The general framework of such SALT cap workarounds in the states that have enacted similar laws is as follows: Since the state tax is paid by the business, the income that passes through to the individual owners from the business is lowered, reducing each owner’s federal adjusted gross income (“FAGI”) reported on their federal income tax return. This lowers the owner’s federal tax liability without the owner having to deduct state and local taxes as an itemized deduction on their return. Because the decrease to FAGI is not an itemized deduction, it is not impacted by the $10,000 cap on state and local tax deductions imposed by the Tax Cut and Jobs Act of 2017.[2]

Ohio’s New Direct PTE Tax

PTEs—which include S corporations, partnerships, and limited liability companies taxed as partnerships—electing to pay Ohio’s newly enacted direct Ohio PTE tax will pay an entity-level tax on their Ohio income at a rate of 5% in a tax year beginning in 2022, and 3% in later tax years. The 3% rate is equal to the rate Ohio imposes on business income earned by an individual. The election will be made annually, and is irrevocable for the year made. The Ohio Department of Taxation is required to promulgate rules to implement the new direct Ohio PTE tax, and will presumably have a new paper or electronic means of electing into the tax, as well as reporting and paying the tax.

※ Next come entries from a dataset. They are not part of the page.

Simulation summary

DFT (r2SCAN) run on Zn5Hg2SeTe6 (Imm2) finished: average volume per atom = 29.4 Å³/atom
PET-MAD-S 1.6 (machine-learned potential) run on Ta2O5 (Cmmm), +1% biaxial strain in the (100) plane finished: average volume per atom = 14.0 Å³/atom [lab value: unstrained Ta2O5 (Pmmm): volume = 12.73 Å³/atom (diffraction)]
AM05 run on LiNb2O5 (Cmcm) finished: average volume per atom = 12.5 Å³/atom
MACE-MPA-0 (machine-learned potential) run on CdHgO2 (P4/mmm) finished: average volume per atom = 14.4 Å³/atom [lab value: CdHgO2 (C2/m): volume = 15.04 Å³/atom (diffraction)]
DFT (PBE) run on Er3Tb5Co2Pb2 (F-43m) finished: average volume per atom = 26.2 Å³/atom
DFT (PBE) run on cubic BaZrO3 (Pm-3m), uniaxial [001] strain of +2.4% finished: average volume per atom = 15.3 Å³/atom [lab value: unstrained BaZrO3 (Pm-3m): volume = 14.73 Å³/atom (diffraction)]
DFT-LDA run on Hf4S3SeTe4 (P3m1) finished: average volume per atom = 25.0 Å³/atom
DFT (PBEsol) run on Ru2CoNiSi8 (Cm), -3% uniaxial strain along [001] finished: average volume per atom = 13.4 Å³/atom
DFT (PBEsol) run on TiZrGe (Cmcm) finished: average volume per atom = 17.9 Å³/atom
DFT (PBEsol) run on AlBSb2 (R3m) finished: average volume per atom = 23.4 Å³/atom
MACE-MPA-0 (machine-learned potential) run on Li2MnV3O8 (P6_3mc) finished: average volume per atom = 10.9 Å³/atom
SevenNet-0+D3(BJ) (machine-learned potential) run on rock-salt KCl (Fm-3m) finished: average volume per atom = 30.8 Å³/atom [lab value: volume = 31.15 Å³/atom (diffraction)]
DFT (PBE) run on Ga2Al2NP3 (Pm) finished: average volume per atom = 18.3 Å³/atom
MACE-MPA-0 (machine-learned potential) run on NiAs-type PtSn (P63/mmc), -2% uniaxial strain along [11-20] finished: average volume per atom = 20.8 Å³/atom [lab value: unstrained PtSn (P63/mmc): volume = 19.91 Å³/atom (diffraction)]
SevenNet-l3i5 (machine-learned potential) run on InGaAlN3 (P3m1), uniaxial [11-20] strain of +1.2% finished: average volume per atom = 12.8 Å³/atom
DFT (PBEsol) run on Pb2HfNbO6 (P4mm), pressurized to 9 GPa finished: average volume per atom = 13.0 Å³/atom
MACE-MPA-0 (machine-learned potential) run on BeZn3Te4 (Cm) finished: average volume per atom = 28.0 Å³/atom
DFT (PBEsol) run on Al2BN3 (P6_3mc) finished: average volume per atom = 9.0 Å³/atom
DFT (PBEsol) run on SnSb2Se2Te2 (R-3m), +0.8% (0001) biaxial strain finished: average volume per atom = 27.9 Å³/atom
DFT (PBE) run on chalcopyrite MgSiN2 (I-42d), -1.5% uniaxial strain along [110] finished: average volume per atom = 10.7 Å³/atom
DFT-LDA run on WZ InAs finished: average volume per atom = 27.2 Å³/atom [lab value: InAs (F-43m): volume = 27.79 Å³/atom (diffraction)]
DFT (PBEsol) run on Ba3Zr3In2C2 (P-4m2) finished: average volume per atom = 24.7 Å³/atom
PET-OMat-S (machine-learned potential) run on KAs4O6I (P6/mmm), +1.5% (0001) biaxial strain finished: average volume per atom = 20.3 Å³/atom [lab value: unstrained KAs4O6I (P6/mmm): volume = 18.35 Å³/atom (diffraction)]
PET-OMat-S (machine-learned potential) run on PtNiTe2 (P-3m1), uniaxial [1-100] strain of +1.5% finished: average volume per atom = 20.4 Å³/atom
PET-OMat-S (machine-learned potential) run on TiOF (R-3m), -1% (0001) biaxial strain (remark: doubtful: it relaxed to a cell whose proportions differ from the given one's by over 8%) finished: average volume per atom = 10.7 Å³/atom
DFT (r2SCAN) run on CuBiF4 (R-3m) finished: average volume per atom = 14.0 Å³/atom
PET-OMat-S (machine-learned potential) run on Zn2SiO4 phase II, -1.5% (001) biaxial strain finished: average volume per atom = 11.7 Å³/atom [lab value: unstrained Zn2SiO4 (R-3): volume = 12.52 Å³/atom (diffraction)]
DFT (PBEsol) run on anatase-type ZrO2 (I41/amd), -1.5% biaxial strain in the (001) plane finished: average volume per atom = 14.1 Å³/atom [lab value: unstrained ZrO2 (P21/c): volume = 11.73 Å³/atom (298 K, diffraction)]
DFT (PBEsol) run on Ga3SbN4 (P3m1) finished: average volume per atom = 12.8 Å³/atom
DFT (PBEsol) run on Co3Ni3Sn4S4 (Cm) finished: average volume per atom = 15.3 Å³/atom
GFN1-xTB (tight binding) run on Pb3Se2Te (Immm), uniaxial [010] strain of -1.6% finished: average volume per atom = 26.9 Å³/atom
PET-OMat-S (machine-learned potential) run on Cs2Ge2Br3I3 (Pmmm), pressurized to 1.5 GPa finished: average volume per atom = 37.1 Å³/atom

Computed values

We ran PBEsol+DMFT on CoMn2Pt5 in P3m1, trigonal and found that its largest long-lived d-shell local moment in the paramagnetic state is 3.855 μB and its largest instantaneous d-electron local moment is 3.971 μB.
When NiMoO3 in R-3 is calculated with PBEsol+DMFT, the largest long-lived d-shell local moment in the paramagnetic state is 1.727 μB and the largest instantaneous d-electron local moment is 1.838 μB.
When FeIr3 in Cmcm, orthorhombic (+2% biaxial strain in the (001) plane) is calculated with PBEsol+DMFT, the largest long-lived d-shell local moment in the paramagnetic state is 1.194 μB, the largest instantaneous d-electron local moment is 2.170 μB and the mass enhancement m*/m is 1.663.
We ran PBEsol+DMFT on beta-Zn2V2O7 in C2/m and found that its largest long-lived d-shell local moment in the paramagnetic state is 0.000 μB and its largest instantaneous d-electron local moment is 1.468 μB.
We ran PBEsol+DMFT on LuNiSi2 in Cmcm, orthorhombic and found that its largest long-lived d-shell local moment in the paramagnetic state is 0.063 μB, its largest instantaneous d-electron local moment is 0.994 μB and its mass enhancement m*/m is 1.083.
When Ba2MnO3 in P-3m1 is calculated with PBEsol+DMFT, the largest long-lived d-shell local moment in the paramagnetic state is 4.889 μB and the largest instantaneous d-electron local moment is 4.900 μB.
We ran PBEsol+DMFT on K2NiF4-type La2NiO4 (+5.4% shear strain between [100] and [001]) (remark: not the ground state) and found that its largest long-lived d-shell local moment in the paramagnetic state is 1.825 μB and its largest instantaneous d-electron local moment is 1.880 μB.
We ran PBEsol+DMFT on CrGa in I4_1/amd, tetragonal (remark: not the ground state) and found that its largest long-lived d-shell local moment in the paramagnetic state is 2.608 μB and its largest instantaneous d-electron local moment is 3.136 μB.
When PdSb3Sc2 in P-4m2, tetragonal is calculated with PBEsol+DMFT, the largest long-lived d-shell local moment in the paramagnetic state is 0.006 μB, the largest instantaneous d-electron local moment is 0.695 μB and the mass enhancement m*/m is 1.004.
When CoHg4Y5 in P4/mmm, tetragonal (at 1 GPa) is calculated with PBEsol+DMFT, the largest long-lived d-shell local moment in the paramagnetic state is 0.721 μB, the largest instantaneous d-electron local moment is 1.591 μB and the mass enhancement m*/m is 1.340.
We ran PBEsol+DMFT on Al2C2Cr3 in Cmmm, orthorhombic (remark: not the ground state) and found that its largest long-lived d-shell local moment in the paramagnetic state is 1.972 μB and its largest instantaneous d-electron local moment is 2.651 μB.
When Ru2Te in P6_3/mmc, hexagonal is calculated with PBEsol+DMFT, the largest long-lived d-shell local moment in the paramagnetic state is 0.185 μB, the largest instantaneous d-electron local moment is 1.558 μB and the mass enhancement m*/m is 1.254.
When Cu2Fe in P2_1/m, monoclinic (+4.5% shear strain between [100] and [010]) is calculated with PBEsol+DMFT (remark: not the ground state), the largest long-lived d-shell local moment in the paramagnetic state is 2.219 μB and the largest instantaneous d-electron local moment is 2.537 μB.
When FeHf2Si in Cmcm, orthorhombic is calculated with PBEsol+DMFT, the largest long-lived d-shell local moment in the paramagnetic state is 0.404 μB, the largest instantaneous d-electron local moment is 1.745 μB and the mass enhancement m*/m is 1.385.
When Fe4GaIr2Ru2Ti4Zn3 in Fmm2, orthorhombic (at 4 GPa) is calculated with PBEsol+DMFT, the largest long-lived d-shell local moment in the paramagnetic state is 1.406 μB, the largest instantaneous d-electron local moment is 2.119 μB and the mass enhancement m*/m is 1.985.
We ran PBEsol+DMFT on Ag2BaMnO4 in I222, orthorhombic and found that its largest long-lived d-shell local moment in the paramagnetic state is 2.907 μB and its largest instantaneous d-electron local moment is 3.129 μB.
We ran PBEsol+DMFT on Re2S4Se2Ti in P3m1, trigonal (at 1 GPa) and found that its largest long-lived d-shell local moment in the paramagnetic state is 0.099 μB, its largest instantaneous d-electron local moment is 1.501 μB and its mass enhancement m*/m is 1.024.
When CuPdTi4 in Cmmm, orthorhombic is calculated with PBEsol+DMFT, the largest long-lived d-shell local moment in the paramagnetic state is 0.112 μB, the largest instantaneous d-electron local moment is 1.671 μB and the mass enhancement m*/m is 1.161.
We ran PBEsol+DMFT on Ca2NbO4 in I4/mmm, tetragonal and found that its largest long-lived d-shell local moment in the paramagnetic state is 0.332 μB, its largest instantaneous d-electron local moment is 1.489 μB and its mass enhancement m*/m is 1.336.
We ran PBEsol+DMFT on Co4Hf8Sb3Sn in Cm, monoclinic and found that its largest long-lived d-shell local moment in the paramagnetic state is 0.131 μB, its largest instantaneous d-electron local moment is 1.437 μB and its mass enhancement m*/m is 1.106.
When TiTaMo5 in Fmm2 is calculated with PBEsol+DMFT, the largest long-lived d-shell local moment in the paramagnetic state is 0.196 μB, the largest instantaneous d-electron local moment is 1.760 μB and the mass enhancement m*/m is 1.120.
We ran PBEsol+DMFT on Co3Ni2 in P4/mmm, tetragonal (+1.5% biaxial strain in the (110) plane) and found that its largest long-lived d-shell local moment in the paramagnetic state is 1.086 μB, its largest instantaneous d-electron local moment is 1.689 μB and its mass enhancement m*/m is 2.489.
When Ta2RhAuCo2Cd2 in P-4m2 (+2% biaxial strain in the (110) plane) is calculated with PBEsol+DMFT, the largest long-lived d-shell local moment in the paramagnetic state is 0.762 μB, the largest instantaneous d-electron local moment is 1.546 μB and the mass enhancement m*/m is 1.796.
When Ir4Pd5 in I4/mmm, tetragonal is calculated with PBEsol+DMFT, the largest long-lived d-shell local moment in the paramagnetic state is 0.058 μB, the largest instantaneous d-electron local moment is 0.742 μB and the mass enhancement m*/m is 1.035.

DFT results

Pt4SeS7 (Pm) was studied in TM (remark: doubtful: it includes the strain energy of another functional's geometry), where its energy relative to the composition-weighted average of PtS2 and PtSe2 in their R-3m forms equals 2.900 meV/atom. Within HSEsol, Li2Ba2ThS5 (C2/m) is found to have a computed band gap Eg of 2.63 eV. Within HSEsol, a neutral vacant Y site in YAu2GaAl (P4/nmm) (cell size N_atoms = 30) is found to have a DOS within ~0.4 eV of EF of 0.363 states/eV per atom. A neutral S vacancy (9-fold site) in Bi2OS2 (Cmc21) (30-atom cell, from the pure elements) was studied in r2SCAN, where its E_f equals 2.30 eV. Within PBEsol+D3(BJ), a (11-20)-oriented slab of In4P3As (≈10-Å-thick layer, film plane {110} in the underlying cubic frame) is found to have a computed band gap Eg of 0.96 eV. A neutral Co-on-Nb antisite in NbCoTe2 (P3m1) (36-atom cell) was studied in r2SCAN+rVV10, where its total spin moment ms of the cell equals 4 μB and its highest spin moment of any atom equals 2.112 μB. Within HSE06, an atomically thin sheet of NiPSe3 (C2/m) (thickness 1 layer) (remark: not the ground state) is found to have a highest spin moment of any atom of 1.463 μB. Within HSE06, a (10-10)-oriented slab of Zr8NO2 (thickness t ≈ 12 Å (ordered-cell indices)) is found to have a DOS within ~0.2 eV of EF of 0.614 states/eV per atom. Within HSE06, the (11-20) facet of WMo3Ru4 (P-6m2) (6.9 Å thick) is found to have an E_vac − EF of 4.12 eV. Within PET-OMat-S (machine-learned potential), Ag substituting for Rh in Ir2RhGa4 (I4/mmm) (1 in 4) is found to have a substitutional energy of 1.75 eV. Te substituting for Sb (next to 2 Ga and 2 In) in InGaAsSb (Cm) (11.1% Te) was studied in PBEsol, where its computed E_LUMO − E_HOMO equals 0.000 eV. Within PBEsol+DMFT, a Ni-on-Mn substitution in MnCo2Ge (Fm-3m) (1 in every 8 substituted) is found to have a largest screened d-shell local moment in the paramagnetic phase of 3.411 μB and a maximum instantaneous local moment of a d shell of 3.590 μB. Within r2SCAN, HfTiAg10 (I4/mmm) is found to have a V/N of 17.6 Å³ per atom. Neutral Cu on the In site (10-fold site) in CaCu4In8 (C2/m) (cell size N_atoms = 26) was studied in LDA, where its DOS within ~0.4 eV of EF equals 0.335 states/eV per atom. Within vdW-DF-cx, a neutral Ag self-interstitial in Sr2Pd3AgBi4 (P-4m2) (cell size N_atoms = 30) is found to have a DOS within ~0.4 eV of EF of 0.410 states/eV per atom. Within PBEsol, V4Ru4Ir5 (I4/m) (remark: without LO-TO splitting) is found to have a highest Γ-point phonon frequency of 274 cm^-1. Within PBEsol, SrMn2Ge2 (Fmmm) (remark: doubtful: it relaxed to a cell whose proportions differ from the given one's by over 8%) is found to have a computed band gap Eg of 0.00 eV. Hf3S2SeTe3 (Cm) was studied in r2SCAN+D3(BJ), where its DOS within ~0.2 eV of EF equals 0.091 states/eV per atom. A neutral H interstitial in TiNb2Al2 (P4/mbm) (cell size N_atoms = 30) was studied in r2SCAN, where its largest displacement magnitude among host-lattice atoms equals 0.075 Å. Within r2SCAN, a Mn-on-W substitution in Ta3W2Ru (P4/mmm) (1 in every 8 substituted) is found to have an a of 3.186 Å, a unit-cell parameter c of 9.618 Å, an average distance from the dopant site to its 8 nearest neighbors of 2.737 Å and a volume change per atom of -1.223 %. Zr2Ti2PdAu (I-4m2) was studied in HSE06, where its DOS within ~0.4 eV of EF equals 0.502 states/eV per atom and its energy relative to the composition-weighted average of Zr4PdAu and Ti4PdAu in their P4/mmm forms equals 44.33 meV/atom. The (11-20) facet of Ru2Ir2CuAl3 (R-3m) (6.3 Å thick) was studied in HSE06 (remark: doubtful: it includes the strain energy of another functional's geometry), where its surface energy σ equals 2.47 J/m^2. A sheet of Sn3S4Se2 was studied in PBEsol+D3(BJ), where its E_vac − E_VBM equals 6.24 eV. Within r2SCAN, Ba2Pt5Au5 (Pmmm) (remark: doubtful: the k-mesh, or the interpolation on it, may be too coarse) is found to have an a of 4.470 Å, a unit-cell edge length b of 5.630 Å and a unit-cell parameter c of 9.830 Å.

{"compound": "Mn4Pd5Pt", "space_group": "C2/m", "method": "r²SCAN", "shear modulus [GPa]": 67.1, "Young's modulus [GPa]": 176, "Poisson ratio": 0.31, "density [g/cm³]": 10.6, "hydrostatic bulk modulus [GPa]": 155, "universal anisotropy index": 0.96}
{"compound": "Y10Ga3Bi3", "space_group": "P-62m, #189", "method": "r²SCAN", "shear modulus [GPa]": 42.6, "Young's modulus [GPa]": 104, "Poisson ratio": 0.22, "density [g/cm³]": 6.43, "hydrostatic bulk modulus [GPa]": 62.3, "universal anisotropy index": 0.08}
{"compound": "Nb3Te4", "space_group": "P63/m, #176", "measured": "bulk modulus 70 GPa (synchrotron powder X-ray diffraction in a diamond anvil cell)", "method": "r2SCAN+rVV10", "shear modulus [GPa]": 41.1, "Young's modulus [GPa]": 102, "Poisson ratio": 0.24, "density [g/cm³]": 7.20, "hydrostatic bulk modulus [GPa]": 65.0, "universal anisotropy index": 0.53}
{"compound": "Sc3MoO6", "space_group": "R-3, #148", "method": "r2SCAN+U", "shear modulus [GPa]": 74.6, "Young's modulus [GPa]": 197, "Poisson ratio": 0.32, "density [g/cm³]": 4.50, "hydrostatic bulk modulus [GPa]": 185, "universal anisotropy index": 0.13}
{"compound": "PdGe2Te4", "space_group": "R-3m, #166", "method": "r2SCAN+rVV10", "shear modulus [GPa]": 22.6, "Young's modulus [GPa]": 56.3, "Poisson ratio": 0.24, "density [g/cm³]": 6.81, "hydrostatic bulk modulus [GPa]": 33.7, "universal anisotropy index": 1.2}
{"compound": "La6Mg23Ru", "space_group": "Fm-3m", "method": "r²SCAN", "shear modulus [GPa]": 23.3, "Young's modulus [GPa]": 58.3, "Poisson ratio": 0.25, "density [g/cm³]": 3.16, "hydrostatic bulk modulus [GPa]": 39.5, "universal anisotropy index": 0.47}
{"compound": "Mn3InC", "space_group": "Pm-3m, #221", "method": "r²SCAN", "shear modulus [GPa]": 69.0, "Young's modulus [GPa]": 172, "Poisson ratio": 0.25, "density [g/cm³]": 7.10, "hydrostatic bulk modulus [GPa]": 114, "universal anisotropy index": 0.16}
{"compound": "Ba5Ge2Sb", "space_group": "I4/mcm, #140", "method": "r²SCAN", "shear modulus [GPa]": 17.5, "Young's modulus [GPa]": 43.3, "Poisson ratio": 0.24, "density [g/cm³]": 5.02, "hydrostatic bulk modulus [GPa]": 27.3, "universal anisotropy index": 0.22}
{"compound": "Y2Au3Zn4Ga", "space_group": "P-4m2", "method": "r²SCAN", "shear modulus [GPa]": 19.9, "Young's modulus [GPa]": 56.1, "Poisson ratio": 0.41, "density [g/cm³]": 9.65, "hydrostatic bulk modulus [GPa]": 99.0, "universal anisotropy index": 3.1}
{"compound": "YFe2Al", "space_group": "Pmma", "method": "r²SCAN", "shear modulus [GPa]": 55.1, "Young's modulus [GPa]": 137, "Poisson ratio": 0.25, "density [g/cm³]": 5.45, "hydrostatic bulk modulus [GPa]": 89.8, "universal anisotropy index": 0.99}
{"compound": "trirutile-type NiTa2O6", "method": "r2SCAN+U", "shear modulus [GPa]": 95.4, "Young's modulus [GPa]": 248, "Poisson ratio": 0.30, "density [g/cm³]": 8.41, "hydrostatic bulk modulus [GPa]": 208, "universal anisotropy index": 1.3}
{"compound": "Sc3Zr3NiTe2", "space_group": "P-62m", "method": "r²SCAN", "shear modulus [GPa]": 62.2, "Young's modulus [GPa]": 155, "Poisson ratio": 0.24, "density [g/cm³]": 6.32, "hydrostatic bulk modulus [GPa]": 101, "universal anisotropy index": 0.18}
{"compound": "Pt6GaSb", "space_group": "P4/mmm, #123", "method": "r²SCAN", "shear modulus [GPa]": 55.4, "Young's modulus [GPa]": 153, "Poisson ratio": 0.39, "density [g/cm³]": 17.9, "hydrostatic bulk modulus [GPa]": 224, "universal anisotropy index": 0.19}
{"compound": "LaYAs2", "space_group": "R-3m, #166", "method": "r2SCAN+rVV10", "shear modulus [GPa]": 50.0, "Young's modulus [GPa]": 123, "Poisson ratio": 0.23, "density [g/cm³]": 5.83, "hydrostatic bulk modulus [GPa]": 77.1, "universal anisotropy index": 0.67}
{"compound": "Ag3MnCr2Se6", "space_group": "C2/m, #12", "method": "r²SCAN", "shear modulus [GPa]": 19.4, "Young's modulus [GPa]": 53.6, "Poisson ratio": 0.38, "density [g/cm³]": 6.63, "hydrostatic bulk modulus [GPa]": 74.2, "universal anisotropy index": 1.9}
{"compound": "SrZr2F10", "space_group": "C2/c, #15", "method": "r²SCAN", "shear modulus [GPa]": 19.7, "Young's modulus [GPa]": 51.0, "Poisson ratio": 0.30, "density [g/cm³]": 3.97, "hydrostatic bulk modulus [GPa]": 41.6, "universal anisotropy index": 2.9}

The existing Ohio PTE withholding tax imposed by R.C. 5747.41 with respect to income flowing to non-residents of Ohio will not apply to an entity that has elected to pay the newly enacted direct Ohio PTE tax for a given tax year. The Ohio tax being paid at the entity level will cover the tax that would be due from the owner with respect to income from the business making the election to pay the newly enacted direct Ohio PTE tax. The new direct Ohio PTE tax presents opportunities for both Ohio residents and non-Ohio residents to decrease their federal income tax liabilities, without affecting the amount of Ohio tax that is ultimately paid. Those individuals that previously participated in a composite return using Ohio Form IT-4708 will most likely not have their business file that composite form. They would choose instead to have their business file the form promulgated by the Tax Commissioner for the new direct Ohio PTE tax (and potentially follow that up with the filing of an individual income tax return to claim the $250,000 business income deduction). Furthermore, beginning with Ohio taxes relating to tax year 2023 when the tax rate is adjusted to 3%, there should be fewer tax dollars initially “overpaid” to Ohio (at 5% under Ohio’s existing PTE withholding structure) for which non-residents formerly were required to file refund claims (using the 3% rate).

Conclusion

While Ohio is not one of the “high tax” states whose residents were hit hardest by the federal SALT cap, the limit on the SALT deduction can still bite. By enacting the workaround found in SB 246, Ohio retains its competitiveness with other states that have enacted similar laws, allowing taxpayers with significant taxable income from PTEs in a given year to have that income taxed at the entity level. As such, it can reduce the owner’s income subject to federal tax without being impacted by the SALT cap.

If you have any questions about the PTE tax or any other tax matters, please contact Derek Heyman or any of our other professionals.












[1] All states that have enacted a similar workaround have created an elective PTE tax, with the exception of Connecticut, which made the PTE tax mandatory. See Conn. Gen. Stat. § 12-699.

[2] The I.R.S. acknowledged that such workarounds legitimately avoid the deduction limitation. Referring to payments made by a PTE to a U.S. state or local jurisdiction (not including U.S. territories), IRS Notice 2020-75 states, “Any Specified Income Tax Payment made by a partnership or an S corporation is not taken into account in applying the SALT deduction limitation to any individual who is a partner in the partnership or a shareholder of the S corporation.”